Woessner, 68, of Alexandria, Minnesota, vanished June 3 without her phone or belongings. Her van had gotten stuck roughly 80 miles from home, and she slipped into the puddle while trying to free it. She later told her rescuers it grabbed her instantly. “She said it was like quicksand, and she couldn’t get out,” Adam Sandbeck recalled.
Sandbeck and Mike Gravalin, two longtime friends from the Fargo area, were riding a Polaris side-by-side through trails near Backus on June 6 when they veered onto an unfamiliar path they’d passed for years without taking. Recent storms had left the route bumpy and waterlogged. Then they hit a clearing.
“There’s this van in the middle of nowhere that has no real off-road capabilities to get there, but it somehow did,” Gravalin said. Gravalin, a 22-year deputy U.S. marshal, checked the area before they approached. That’s when they saw her.
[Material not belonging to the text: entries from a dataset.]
According to TASK, Ba2CaMoO6 (Fm-3m) (remark: doubtful) has a directional harmonic mean hole mass ⟨1/m$_{h}$*⟩⁻¹ of 1.846 m0.

According to r²SCAN, a Se dopant on a Bi site (site 2 of 2) in Bi$_{2}$Pt$_{2}$ScY (#115) (1 out of 8) has a unit cell dimension a of 4.659 angstrom, a c-axis length of 6.554 angstrom, a mean dopant-site bond length (CN = 4) of 2.800 angstrom and a change in average atomic volume of -0.976 %.

At the PBE level, B substituting for C in rock-salt NbC (Fm-3m) (1 in 16) shows a N(E) within ~0.4 eV of E$_{F}$ of 0.368 states/eV per atom.

At the PBE level, the (11$\bar{2}$0) face of MoCrCN (#156) (5.6 Å thick) (remark: doubtful) shows an average nearest-neighbor distance of 1.948 angstrom, a z$_{max}$ − z$_{min}$ of the slab's atomic positions of 4.098 angstrom and a min. internuclear distance of 1.855 angstrom.

According to BLYP, the (10-10) surface of CoAg (R-3m) (3.9 Å film) (remark: doubtful: it includes the strain energy of another functional's geometry) has a surface formation energy of 0.81 J/m2.

At the PBE0@PBE level, a freestanding sheet of Sb$_{2}$Se$_{2}$Te (#160) (1-layer-thick film) (remark: doubtful) shows an ionization potential (IP) of 5.97 eV.

According to PET-OMAD-S (machine-learned potential), the (100) face of ordered Ba$_{0.5}$Sr$_{0.5}$Si$_{2}$ (#119) (6.7 Å thick) has a surface formation energy of 0.77 J/m2.

According to SevenNet-l3i5+D3(BJ) (machine-learned potential), ordered In$_{0.5}$Al$_{0.5}$As$_{0.375}$P$_{0.125}$Sb$_{0.5}$ (#160) has an elastic stiffness c44 of 17.79 GPa, a maximum phonon frequency at Γ (simulation cell) of 413.7 cm⁻¹ and an E$_{mix}$ (ref. InAlAsSb and InAlPSb, both R3m) of -3.643 meV atom⁻¹.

Calculated properties

CdCu2O4 (space group I41/amd) by DFT-PBEsol → elastic constant C11 175.4 GPa, elastic constant C12 38.44 GPa, elastic constant C13 36.05 GPa, elastic constant C33 58.84 GPa, elastic constant C44 17.19 GPa
Ba2Zn3Ag (space group R-3m) by DFT-PBEsol → lowest optical phonon at the zone centre (negative if imaginary) 43.51 cm⁻¹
crystal	symmetry	system	experiment	method	remark	result
interstitial Co in borosilicate glass at 4 B : 15 Si	-	net charge +1, Fermi energy at midgap, cell average over ground-state sites	-	HSE06 on r2SCAN geometries	not checked against measurements; the glass is a bond-switching model	solution energy relative to a free Co atom -1.70 eV
CoSi$_2$(111) (bare, Si-Co-Si termination)	-	O atom (bonded to C and Si, and to Si of the surface; one of 3 alike) of intact adsorbed Si(OEt)4, 0.91 nm⁻² coverage	-	PBEsol ΔSCF on r2SCAN+rVV10 geometries	not checked against measurements	core-level O 1s binding-energy shift (relative to O bonded to C and Si in gaseous Si(OEt)4, after adding the adsorbate-free surface's work function) 0.29 eV
the reaction CH3N(CH3)CHC(CH3)(O)O* → CH3N(CH)CH3* + CH3C(O)O* on Cu(111)	-	-	-	harmonic transition-state theory on RPBE//rev-vdW-DF2	-	log10(k$_1$/s⁻¹), forward step, T = 200 °C 9.2; log10(k$_1$/s⁻¹), forward step, T = 300 °C 9.9; log10(k$_1$/s⁻¹), forward step, T = 400 °C 10.4; log10 k$_b$ (s⁻¹ per site, unit coverages) at 300 °C -1.6
single gas-phase pair of neutral Cl and Pb atoms	-	lowest electronic state found, relative to the separated-atom limit	-	scalar-relativistic Hartree-Fock	not checked against measurements	interaction energy at a separation of 0.7 Å 683.7 eV; interaction energy at a separation of 0.8 Å 416.2 eV; interaction energy at a separation of 0.9 Å 261.8 eV
MgO	Fm-3m	-	band gap 7.8 eV (rock-salt, approximate)	HSE06 on r2SCAN+rVV10 geometries	-	calculated VBM–CBM gap 6.66 eV
Si0.5Ge0.5(100)-(2×1), with one H on each dimer atom	-	etch step (*Ge)2(*GeH)Si(OH) + H2O(g) + H2O(g) → (*Ge)2Si(OH)2 + *GeH2 + H2O(g) (H2O breaking the Si-Ge dimer bond, with a second H2O as the proton's relay), at the Si that starts bonded to O at 1.66, Ge at 2.39, Ge at 2.39 and Ge at 2.46 Å, whose 2.46 Å bond breaks, 1.22 nm² cell	-	r2SCAN+rVV10	its k-points omit Γ, so the gap may be too wide; one random arrangement of the alloy	vacuum-referenced highest occupied eigenvalue of the slab prior to the step -4.91 eV; lowest unoccupied level of the slab relative to the vacuum level before reaction -3.27 eV; highest occupied energy level of the slab relative to vacuum after the reaction step and removal of any gaseous product -4.93 eV
2-atom Sb cluster on bare distorted cubic TaN(100)	-	lowest-energy isomer identified, without surface reaction	-	RPBE	the same calculation in r2SCAN+rVV10 missed its lab check; a soft, vacancy-free slab, unlike the real crystal	energy gain per atom on clustering of isolated adatoms (positive if clustering is favorable) 0.49 eV; dissociation energy for loss of one atom as an isolated adatom 0.99 eV; average energy per atom needed to remove all atoms of the cluster from the surface to vacuum as free atoms 2.69 eV
aqueous-phase [GeF$_3$(OH)(H$_2$O)$_2$]	-	octahedral, spin multiplicity 1	-	B3LYP-D4/C-PCM with no outer waters	-	length of the shortest Ge–F bond 1.790 Å; greatest distance from Ge to a bonded F atom 1.805 Å; Ge–O(hydroxo) bond length 1.801 Å; distance from Ge to the nearest coordinated water oxygen 2.063 Å; longest Ge–water bond distance 2.072 Å
N on O's site with added H near the interface of amorphous HfO2 on amorphous InGaZn4O7	-	2.7 Å into the amorphous InGaZn4O7 from interface 1	-	r2SCAN	one site in one model; includes a wider rearrangement of the stack; the passivant doesn't stay bonded at the defect; its depth differs with its charge; not checked against measurements	H binding energy at fixed charge state q = +3 (free-atom reference, positive = bound) 3.42 eV; H binding energy at fixed charge state q = +2 (free-atom reference, positive = bound) 2.76 eV
β-Si3N4(0001) with 6.0 NH2 and 6.0 NH per nm²	-	band of the Si-N stretch of NH2 bonded to Hf and Si (mixed with the motion of the slab's own bonds; one mode per cell) at the reacting site after the step N-H* + Hf(NEtMe)4 → N-Hf(NEtMe)3* + HNEtMe, 1.5 nm² cell	-	PBEsol	not checked against measurements; the product may have lower forms; rough, from few k-points	in-plane infrared intensity I$_x$ + I$_y$ per cell 39 km/mol
uncovered (0001) face of ruthenium	-	Cl atom (in Cl4Ta; bonded to Ta) of the adsorbed product of the step TaCl5 → TaCl4* + Cl*, 0.99 nm⁻² coverage	-	r2SCAN ΔSCF on r2SCAN+rVV10 geometries	its lab check passed, but had no case like this; the product may have lower forms	E$_B$(Cl 2p3/2) (E$_F$ = 0, calibrated to one experimental line) 198.49 eV
the gas-phase ion-pair formation e⁻ + TiF2(NH3) → TiF(NH3)⁺ + F⁻ + e⁻	-	-	-	B2GP-PLYP-D3(BJ)//ωB97X-D3(BJ)	not checked against measurements	0 K thermochemical limit for the reaction 9.07 eV
gas-phase reaction Sc(NEtMe)3 → Sc(NEtMe)2 + NEtMe	-	-	-	ωB97M(2)//PBE0-D3(BJ)	not checked against measurements	bond dissociation enthalpy at 298 K 364.1 kJ mol⁻¹
w-AlN:Y with Y at 8.33% of cation sites	-	(0001) monodomain film, in-plane biaxial strain 0%, a single quasi-random Al$_{44}$Y$_4$N$_{48}$ configuration	-	r2SCAN+rVV10	-	clamped-ion piezoelectric constant e33 -0.46 C/m2; piezoelectric tensor component e33, internal-displacement contribution 2.17 C/m2; unrelaxed-ion elastic constant C33 437 GPa
CH$_3$OH* + Cl* → CH$_3$O* + HCl* on Rh(211)	-	-	-	harmonic transition-state theory on rev-vdW-DF2	this method missed its lab check on barriers; freeing the products takes more than this barrier; only an estimate, as no saddle converged; a reactant or product has no intact minimum	log10 of the forward rate constant in s⁻¹ at 200 °C, per site at unit coverages 0.5; log10 of the forward rate constant in s⁻¹ at 300 °C, per site at unit coverages 2.7; log10 of the forward rate constant in s⁻¹ at 400 °C, per site at unit coverages 4.3
single gas-phase pair of neutral K and Lu atoms	-	lowest state found, head-on (180° c.m. scattering), c.m. energies	-	scalar-relativistic MP2	not checked against measurements	r$_{min}$ at 1 eV 2.773 Å; r$_{min}$ at 3 eV 2.215 Å; r$_{min}$ at 10 eV 1.737 Å; r$_{min}$ at 30 eV 1.404 Å; r$_{min}$ at 100 eV 1.077 Å; r$_{min}$ at 300 eV 0.830 Å
H$_2$O$_2$ adsorbed on Cl-terminated Si(100)-(2×1) with one Cl per dimer atom	-	0.85 intact molecules per nm²	-	HSE06-D3//r2SCAN+rVV10	not checked against measurements; at best metastable, as a reacted form is lower in r2SCAN+rVV10	adsorption energy, negative when adsorption is favourable -0.10 eV
gaseous Mo(NtBu)2H	-	name: bis(tert-butylimido)hydridomolybdenum	-	PBE0-D3(BJ)//ωB97X-D3(BJ)	not checked against measurements	VIE 6.96 eV; adiabatic ionisation potential (AIP) 6.49 eV
hcp Ru(0001) / 4 atomic planes of CsCl-type NiAl(110) / hcp Ru(0001) junction	-	bottom-up layer order, 13:7:13 surface-cell ratio, up to 1.5% applied strain, close-packed rows parallel	-	PBEsol + Landauer transport	the same calculation in r2SCAN missed its lab check on sharp joins of pure metals; an idealized interface	ASR (area-specific resistance) 2.20 fΩ m²; electron reflection coefficient R (mean) 78.7 %; specific Landauer conductance (per unit area) 0.3579 ×10¹⁵ S/m²
the reaction Ni(tmeda)* → Ni(CH3N(CH3)CH2CHN(CH3)CH3)* + H* on Al/Ni-terminated NiAl(110)	-	tmeda: tetramethylethylenediamine	-	harmonic transition-state theory on r2SCAN+rVV10//rev-vdW-DF2	the same calculation in rev-vdW-DF2 missed its lab check on barriers; the barrier may be too low, as DFT didn't follow the whole path	log10(k$_1$/s⁻¹), forward step, T = 200 °C 2.6; log10(k$_1$/s⁻¹), forward step, T = 300 °C 4.5; log10(k$_1$/s⁻¹), forward step, T = 400 °C 5.9; log10 k$_b$ (s⁻¹ per site, unit coverages) at 300 °C 5.8
gas-phase reaction Ir(MeCp)(chd) → Ir(chd) + MeCp	-	chd: 1,3-cyclohexadiene	-	a collision-limit estimate on PBE0-D3(BJ) with Lindemann falloff	not checked against measurements	log10 of the upper-bound rate coefficient in s⁻¹ (300 °C, 100 Pa N$_2$ buffer gas) -25.7
wurtzite GaN alloyed with Mg and Ge at 16.7% and 16.7% of the cation sites, respectively	-	no applied stress, one SQS realization with cell contents Ga$_{32}$Mg$_8$Ge$_8$N$_{48}$, uniformly poled (one domain)	-	r2SCAN	the same calculation in r2SCAN+rVV10 missed its lab check	piezoelectric strain coefficient d$_{33}$ 3.2 pm/V; piezoelectric strain coefficient d$_{31}$ -1.6 pm/V; piezoelectric strain coefficient d$_{15}$ -3.1 pm/V; effective piezoelectric coefficient d33,f of a clamped film along c 2.35 pm/V
solid Cu(C5H2F7N2)2 (C5H2F7N2 has SMILES N=C(C(F)=C([NH-])C(F)(F)F)C(F)(F)F)	-	2 formula units per primitive cell of the P21/c molecular crystal	-	rev-vdW-DF2	-	average Cu–N bond length 1.959 Å; shortest non-bonded F...H distance between molecules 2.35 Å; shortest nonbonded F...F distance between molecules 2.78 Å; shortest non-bonded F...C distance between molecules 3.12 Å; shortest non-bonded Cu...F distance between molecules 3.31 Å
hcp cobalt	-	Ni$_\text{Co}$ center	-	PBEsol	the same calculation in RPBE missed its lab check	P$_{min}$, lowest principal value of the elastic dipole tensor P$_{ij}$ (P > 0 for expansion) -0.2 eV; intermediate eigenvalue of the elastic dipole tensor (positive for lattice expansion) 0.2 eV; largest principal value of the elastic dipole tensor (positive for lattice expansion) 0.2 eV
dissociative ionization of gas-phase SiHFCl by electron impact to give SiFCl⁺ + H + 2e⁻	-	-	-	r2SCAN-D4//ωB97X-D3(BJ)	not checked against measurements	0 K thermochemical limit for the reaction 11.92 eV
Al(MeCp)(CH3)2 adsorbed on Al/Sc-terminated Al3Sc(111)	-	-	-	RPBE//rev-vdW-DF2	the same calculation in rev-vdW-DF2 missed its lab check; some starts fell apart, so it may be short-lived	surface binding energy of the adsorbate, E$_b$ (negative if bound) -0.03 eV; formation energy w.r.t. Al(s) + CH$_4$(g) + H$_2$(g) 8.56 eV
freestanding (001)-oriented HfO$_2$ thin film 6 cation layers thick, cut from the ferroelectric orthorhombic Pca2_1 phase	-	polar axis along c, uptake of 1 HCl per face per 26 Å² cell, face polarity as cut	-	r2SCAN on r2SCAN+rVV10 geometries	not checked against measurements	E$_{rel}$ of the parent crystal (reference: bulk monoclinic P21/c) 61.7 meV per cation
gas-phase reaction CHF3 → CF2 + HF	-	-	-	r2SCAN-D4//PBE0-D3(BJ)	not checked against measurements	heat of reaction, ΔH, at 298 K 251.6 kJ mol⁻¹
3-atom Co cluster on bare NiSi(010), in the setting Pnma, whose b is the shortest axis	-	lowest energy found, reactions with the surface allowed	-	r2SCAN+rVV10	may include a change of the surface itself; it reacts with the surface, and a lower structure may well be missing; the thin slab distorts; the surface is metastable, as it has a lower form	shortest Co-Co distance in the cluster 2.61 Å; min. distance to a surface silicon atom 2.23 Å; net Bader charge of the cluster -0.41 e; Σm_Hirshfeld over the cluster atoms (spin only) 3.7 μB; cluster/support interaction energy with the isolated cluster kept at its adsorbed geometry (positive for attraction) 12.73 eV
vacancy of oxygen at the 180-degree domain wall on (010) in polar orthorhombic (Pca21) Hf$_{0.5}$Zr$_{0.5}$O$_2$	-	with the tetragonal pattern kept and the polar layers in register, cations ordered in planes that alternate along c, at +1% biaxial strain across the polar axis, charge +2, defect at (0.25, 0.75, 0.25) of the non-polar parent's cell, 3-fold O site, one defect per 53 Å² of wall, wall moving with oxygen staying in its cation tetrahedron	-	PBEsol on r2SCAN+rVV10 geometries	not checked against measurements	E$_b$ of the pristine domain wall (same wall area) 0.179 eV
monoclinic zirconium dioxide	P2$_1$/c	H$_\text{i}$-H$_\text{i}$ pair, charge -1, spin 1/2, about C1 symmetry, nucleus: Zr with 7 O at 2.06 to 2.28 Å, 3.32 Å from the atom with the most spin	-	r2SCAN on HSE06 geometries	hardly checked against measurements for such a metal; this charge is never the stable one; much of the isotropic part may be the PAW potential's error; the isotropic part is numerically unsure by about 3 MHz; the orbital term is left out, and may be large; the isotropic part lacks core polarization; in a test radical the isotropic part was over 25% off the all-electron value	⁹¹Zr isotropic hyperfine coupling constant 7.46 MHz
initially clean TiN(100) after adsorption of 2.8 Cl atoms per nm²	-	surface unit cell of 0.71 nm²	-	r2SCAN+rVV10	from a provisional projection	Cl-Ti ICOHP (avg.), added Cl attached to 1 Ti -4.26 eV; average Cl–Ti ICOBI of added Cl atoms coordinated to 1 Ti 0.80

“We could see that there was a body in the puddle next to the van, and then that’s when it got real,” Sandbeck said. “When we walked up, we thought she was dead. We thought it was just a body, and then she whispered, ‘Help me,’ and it scared the crap out of me.”
“All you could see was just the round part of her face, like her mouth, her lips,” Sandbeck said. “You couldn’t even see her ears. It was all submerged.”
They pulled her out and called 911. Responders, including paramedics, volunteer firefighters, and sheriff’s deputies, tracked them down through GPS coordinates broadcast by the Polaris Ride Command unit on the side-by-side. “That feature from Polaris made the difference,” Sandbeck said.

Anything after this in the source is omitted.